● How to complete this task
Nothing but the data, repeated exactly, belongs in the answer.

● Material provided
# # # # # # #

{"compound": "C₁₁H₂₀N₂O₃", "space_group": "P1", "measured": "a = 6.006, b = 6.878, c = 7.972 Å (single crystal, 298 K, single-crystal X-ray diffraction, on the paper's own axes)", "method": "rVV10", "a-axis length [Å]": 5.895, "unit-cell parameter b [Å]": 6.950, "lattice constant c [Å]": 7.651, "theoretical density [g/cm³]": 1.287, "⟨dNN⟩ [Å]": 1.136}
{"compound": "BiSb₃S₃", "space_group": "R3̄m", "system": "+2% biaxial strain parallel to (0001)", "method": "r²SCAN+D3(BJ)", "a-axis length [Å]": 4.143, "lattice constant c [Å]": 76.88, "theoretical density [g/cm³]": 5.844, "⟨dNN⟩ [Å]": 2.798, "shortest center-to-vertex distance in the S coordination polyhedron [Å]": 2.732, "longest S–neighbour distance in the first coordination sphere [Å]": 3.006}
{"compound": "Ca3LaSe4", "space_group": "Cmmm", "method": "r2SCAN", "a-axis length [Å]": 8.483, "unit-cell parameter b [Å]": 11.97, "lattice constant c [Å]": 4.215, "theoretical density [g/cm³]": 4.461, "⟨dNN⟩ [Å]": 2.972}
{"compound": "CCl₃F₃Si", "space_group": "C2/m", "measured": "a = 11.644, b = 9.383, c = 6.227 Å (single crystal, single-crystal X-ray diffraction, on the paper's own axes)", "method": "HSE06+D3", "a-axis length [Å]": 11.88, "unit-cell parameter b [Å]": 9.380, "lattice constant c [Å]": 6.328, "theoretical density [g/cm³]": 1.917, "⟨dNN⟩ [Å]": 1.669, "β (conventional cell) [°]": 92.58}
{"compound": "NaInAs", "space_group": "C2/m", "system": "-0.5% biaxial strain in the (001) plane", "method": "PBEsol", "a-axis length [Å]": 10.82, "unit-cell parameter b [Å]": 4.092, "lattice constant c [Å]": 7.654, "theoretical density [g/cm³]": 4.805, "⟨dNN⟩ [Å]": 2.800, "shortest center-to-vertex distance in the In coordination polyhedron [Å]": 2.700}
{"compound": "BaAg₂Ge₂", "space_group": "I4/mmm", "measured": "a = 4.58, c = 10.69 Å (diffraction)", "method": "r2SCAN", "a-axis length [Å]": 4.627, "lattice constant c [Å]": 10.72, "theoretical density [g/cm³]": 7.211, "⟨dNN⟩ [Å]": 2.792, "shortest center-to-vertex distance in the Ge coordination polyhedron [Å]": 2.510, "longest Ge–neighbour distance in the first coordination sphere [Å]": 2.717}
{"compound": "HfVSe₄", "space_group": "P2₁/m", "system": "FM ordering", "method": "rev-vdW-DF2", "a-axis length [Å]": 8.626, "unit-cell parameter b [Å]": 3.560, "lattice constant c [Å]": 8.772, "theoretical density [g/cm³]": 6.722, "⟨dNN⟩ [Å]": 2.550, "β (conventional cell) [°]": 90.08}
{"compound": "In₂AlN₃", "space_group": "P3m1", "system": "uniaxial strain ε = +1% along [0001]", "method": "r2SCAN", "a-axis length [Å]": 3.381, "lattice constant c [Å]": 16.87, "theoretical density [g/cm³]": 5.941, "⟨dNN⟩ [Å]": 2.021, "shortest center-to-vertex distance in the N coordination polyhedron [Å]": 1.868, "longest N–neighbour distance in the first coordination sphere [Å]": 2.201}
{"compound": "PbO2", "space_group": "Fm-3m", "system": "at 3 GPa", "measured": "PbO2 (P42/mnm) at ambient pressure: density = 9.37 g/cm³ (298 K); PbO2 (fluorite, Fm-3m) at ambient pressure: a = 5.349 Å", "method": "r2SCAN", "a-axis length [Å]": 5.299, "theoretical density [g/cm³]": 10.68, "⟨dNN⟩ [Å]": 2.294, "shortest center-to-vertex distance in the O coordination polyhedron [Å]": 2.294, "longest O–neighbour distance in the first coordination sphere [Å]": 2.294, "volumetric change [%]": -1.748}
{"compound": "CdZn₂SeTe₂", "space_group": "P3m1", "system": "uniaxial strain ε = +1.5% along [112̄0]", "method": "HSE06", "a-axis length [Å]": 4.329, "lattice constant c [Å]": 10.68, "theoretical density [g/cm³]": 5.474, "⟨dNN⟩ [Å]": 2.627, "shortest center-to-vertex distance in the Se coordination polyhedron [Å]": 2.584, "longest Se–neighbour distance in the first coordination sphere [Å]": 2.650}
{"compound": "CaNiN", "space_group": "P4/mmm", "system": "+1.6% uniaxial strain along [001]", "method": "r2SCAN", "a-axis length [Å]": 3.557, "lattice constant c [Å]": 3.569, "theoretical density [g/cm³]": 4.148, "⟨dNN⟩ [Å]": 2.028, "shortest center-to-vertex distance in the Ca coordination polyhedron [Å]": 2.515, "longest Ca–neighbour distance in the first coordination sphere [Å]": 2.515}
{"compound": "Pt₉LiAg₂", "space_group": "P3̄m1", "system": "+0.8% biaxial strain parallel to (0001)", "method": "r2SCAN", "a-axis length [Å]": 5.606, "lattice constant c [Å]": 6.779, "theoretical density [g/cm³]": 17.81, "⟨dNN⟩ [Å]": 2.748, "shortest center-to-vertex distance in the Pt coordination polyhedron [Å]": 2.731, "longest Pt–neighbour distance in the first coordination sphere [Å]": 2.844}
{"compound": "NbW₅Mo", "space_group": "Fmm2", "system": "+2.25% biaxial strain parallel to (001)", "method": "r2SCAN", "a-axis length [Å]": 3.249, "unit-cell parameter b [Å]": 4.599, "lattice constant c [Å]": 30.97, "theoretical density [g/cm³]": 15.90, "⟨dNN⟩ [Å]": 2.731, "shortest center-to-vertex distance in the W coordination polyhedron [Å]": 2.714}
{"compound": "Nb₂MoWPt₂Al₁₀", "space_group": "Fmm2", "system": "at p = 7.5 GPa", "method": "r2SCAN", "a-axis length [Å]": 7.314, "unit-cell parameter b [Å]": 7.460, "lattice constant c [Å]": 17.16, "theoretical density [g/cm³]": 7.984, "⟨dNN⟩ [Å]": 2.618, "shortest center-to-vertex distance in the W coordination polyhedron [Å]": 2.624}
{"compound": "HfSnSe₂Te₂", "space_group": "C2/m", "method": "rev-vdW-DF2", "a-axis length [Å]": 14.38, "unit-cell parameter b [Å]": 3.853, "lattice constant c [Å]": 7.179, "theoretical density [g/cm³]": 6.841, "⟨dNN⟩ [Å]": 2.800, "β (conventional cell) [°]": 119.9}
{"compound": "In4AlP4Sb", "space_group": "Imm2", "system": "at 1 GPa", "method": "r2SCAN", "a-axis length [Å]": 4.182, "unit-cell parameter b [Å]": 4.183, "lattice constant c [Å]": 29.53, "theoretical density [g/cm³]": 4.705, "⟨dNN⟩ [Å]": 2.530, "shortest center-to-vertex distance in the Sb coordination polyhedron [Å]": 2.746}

# # # # # # #

● Task solution
{"compound": "C₁₁H₂₀N₂O₃", "space_group": "P1", "measured": "a = 6.006, b = 6.878, c = 7.972 Å (single crystal, 298 K, single-crystal X-ray diffraction, on the paper's own axes)", "method": "rVV10", "a-axis length [Å]": 5.895, "unit-cell parameter b [Å]": 6.950, "lattice constant c [Å]": 7.651, "theoretical density [g/cm³]": 1.287, "⟨dNN⟩ [Å]": 1.136}
{"compound": "BiSb₃S₃", "space_group": "R3̄m", "system": "+2% biaxial strain parallel to (0001)", "method": "r²SCAN+D3(BJ)", "a-axis length [Å]": 4.143, "lattice constant c [Å]": 76.88, "theoretical density [g/cm³]": 5.844, "⟨dNN⟩ [Å]": 2.798, "shortest center-to-vertex distance in the S coordination polyhedron [Å]": 2.732, "longest S–neighbour distance in the first coordination sphere [Å]": 3.006}
{"compound": "Ca3LaSe4", "space_group": "Cmmm", "method": "r2SCAN", "a-axis length [Å]": 8.483, "unit-cell parameter b [Å]": 11.97, "lattice constant c [Å]": 4.215, "theoretical density [g/cm³]": 4.461, "⟨dNN⟩ [Å]": 2.972}
{"compound": "CCl₃F₃Si", "space_group": "C2/m", "measured": "a = 11.644, b = 9.383, c = 6.227 Å (single crystal, single-crystal X-ray diffraction, on the paper's own axes)", "method": "HSE06+D3", "a-axis length [Å]": 11.88, "unit-cell parameter b [Å]": 9.380, "lattice constant c [Å]": 6.328, "theoretical density [g/cm³]": 1.917, "⟨dNN⟩ [Å]": 1.669, "β (conventional cell) [°]": 92.58}
{"compound": "NaInAs", "space_group": "C2/m", "system": "-0.5% biaxial strain in the (001) plane", "method": "PBEsol", "a-axis length [Å]": 10.82, "unit-cell parameter b [Å]": 4.092, "lattice constant c [Å]": 7.654, "theoretical density [g/cm³]": 4.805, "⟨dNN⟩ [Å]": 2.800, "shortest center-to-vertex distance in the In coordination polyhedron [Å]": 2.700}
{"compound": "BaAg₂Ge₂", "space_group": "I4/mmm", "measured": "a = 4.58, c = 10.69 Å (diffraction)", "method": "r2SCAN", "a-axis length [Å]": 4.627, "lattice constant c [Å]": 10.72, "theoretical density [g/cm³]": 7.211, "⟨dNN⟩ [Å]": 2.792, "shortest center-to-vertex distance in the Ge coordination polyhedron [Å]": 2.510, "longest Ge–neighbour distance in the first coordination sphere [Å]": 2.717}
{"compound": "HfVSe₄", "space_group": "P2₁/m", "system": "FM ordering", "method": "rev-vdW-DF2", "a-axis length [Å]": 8.626, "unit-cell parameter b [Å]": 3.560, "lattice constant c [Å]": 8.772, "theoretical density [g/cm³]": 6.722, "⟨dNN⟩ [Å]": 2.550, "β (conventional cell) [°]": 90.08}
{"compound": "In₂AlN₃", "space_group": "P3m1", "system": "uniaxial strain ε = +1% along [0001]", "method": "r2SCAN", "a-axis length [Å]": 3.381, "lattice constant c [Å]": 16.87, "theoretical density [g/cm³]": 5.941, "⟨dNN⟩ [Å]": 2.021, "shortest center-to-vertex distance in the N coordination polyhedron [Å]": 1.868, "longest N–neighbour distance in the first coordination sphere [Å]": 2.201}
{"compound": "PbO2", "space_group": "Fm-3m", "system": "at 3 GPa", "measured": "PbO2 (P42/mnm) at ambient pressure: density = 9.37 g/cm³ (298 K); PbO2 (fluorite, Fm-3m) at ambient pressure: a = 5.349 Å", "method": "r2SCAN", "a-axis length [Å]": 5.299, "theoretical density [g/cm³]": 10.68, "⟨dNN⟩ [Å]": 2.294, "shortest center-to-vertex distance in the O coordination polyhedron [Å]": 2.294, "longest O–neighbour distance in the first coordination sphere [Å]": 2.294, "volumetric change [%]": -1.748}
{"compound": "CdZn₂SeTe₂", "space_group": "P3m1", "system": "uniaxial strain ε = +1.5% along [112̄0]", "method": "HSE06", "a-axis length [Å]": 4.329, "lattice constant c [Å]": 10.68, "theoretical density [g/cm³]": 5.474, "⟨dNN⟩ [Å]": 2.627, "shortest center-to-vertex distance in the Se coordination polyhedron [Å]": 2.584, "longest Se–neighbour distance in the first coordination sphere [Å]": 2.650}
{"compound": "CaNiN", "space_group": "P4/mmm", "system": "+1.6% uniaxial strain along [001]", "method": "r2SCAN", "a-axis length [Å]": 3.557, "lattice constant c [Å]": 3.569, "theoretical density [g/cm³]": 4.148, "⟨dNN⟩ [Å]": 2.028, "shortest center-to-vertex distance in the Ca coordination polyhedron [Å]": 2.515, "longest Ca–neighbour distance in the first coordination sphere [Å]": 2.515}
{"compound": "Pt₉LiAg₂", "space_group": "P3̄m1", "system": "+0.8% biaxial strain parallel to (0001)", "method": "r2SCAN", "a-axis length [Å]": 5.606, "lattice constant c [Å]": 6.779, "theoretical density [g/cm³]": 17.81, "⟨dNN⟩ [Å]": 2.748, "shortest center-to-vertex distance in the Pt coordination polyhedron [Å]": 2.731, "longest Pt–neighbour distance in the first coordination sphere [Å]": 2.844}
{"compound": "NbW₅Mo", "space_group": "Fmm2", "system": "+2.25% biaxial strain parallel to (001)", "method": "r2SCAN", "a-axis length [Å]": 3.249, "unit-cell parameter b [Å]": 4.599, "lattice constant c [Å]": 30.97, "theoretical density [g/cm³]": 15.90, "⟨dNN⟩ [Å]": 2.731, "shortest center-to-vertex distance in the W coordination polyhedron [Å]": 2.714}
{"compound": "Nb₂MoWPt₂Al₁₀", "space_group": "Fmm2", "system": "at p = 7.5 GPa", "method": "r2SCAN", "a-axis length [Å]": 7.314, "unit-cell parameter b [Å]": 7.460, "lattice constant c [Å]": 17.16, "theoretical density [g/cm³]": 7.984, "⟨dNN⟩ [Å]": 2.618, "shortest center-to-vertex distance in the W coordination polyhedron [Å]": 2.624}
{"compound": "HfSnSe₂Te₂", "space_group": "C2/m", "method": "rev-vdW-DF2", "a-axis length [Å]": 14.38, "unit-cell parameter b [Å]": 3.853, "lattice constant c [Å]": 7.179, "theoretical density [g/cm³]": 6.841, "⟨dNN⟩ [Å]": 2.800, "β (conventional cell) [°]": 119.9}
{"compound": "In4AlP4Sb", "space_group": "Imm2", "system": "at 1 GPa", "method": "r2SCAN", "a-axis length [Å]": 4.182, "unit-cell parameter b [Å]": 4.183, "lattice constant c [Å]": 29.53, "theoretical density [g/cm³]": 4.705, "⟨dNN⟩ [Å]": 2.530, "shortest center-to-vertex distance in the Sb coordination polyhedron [Å]": 2.746}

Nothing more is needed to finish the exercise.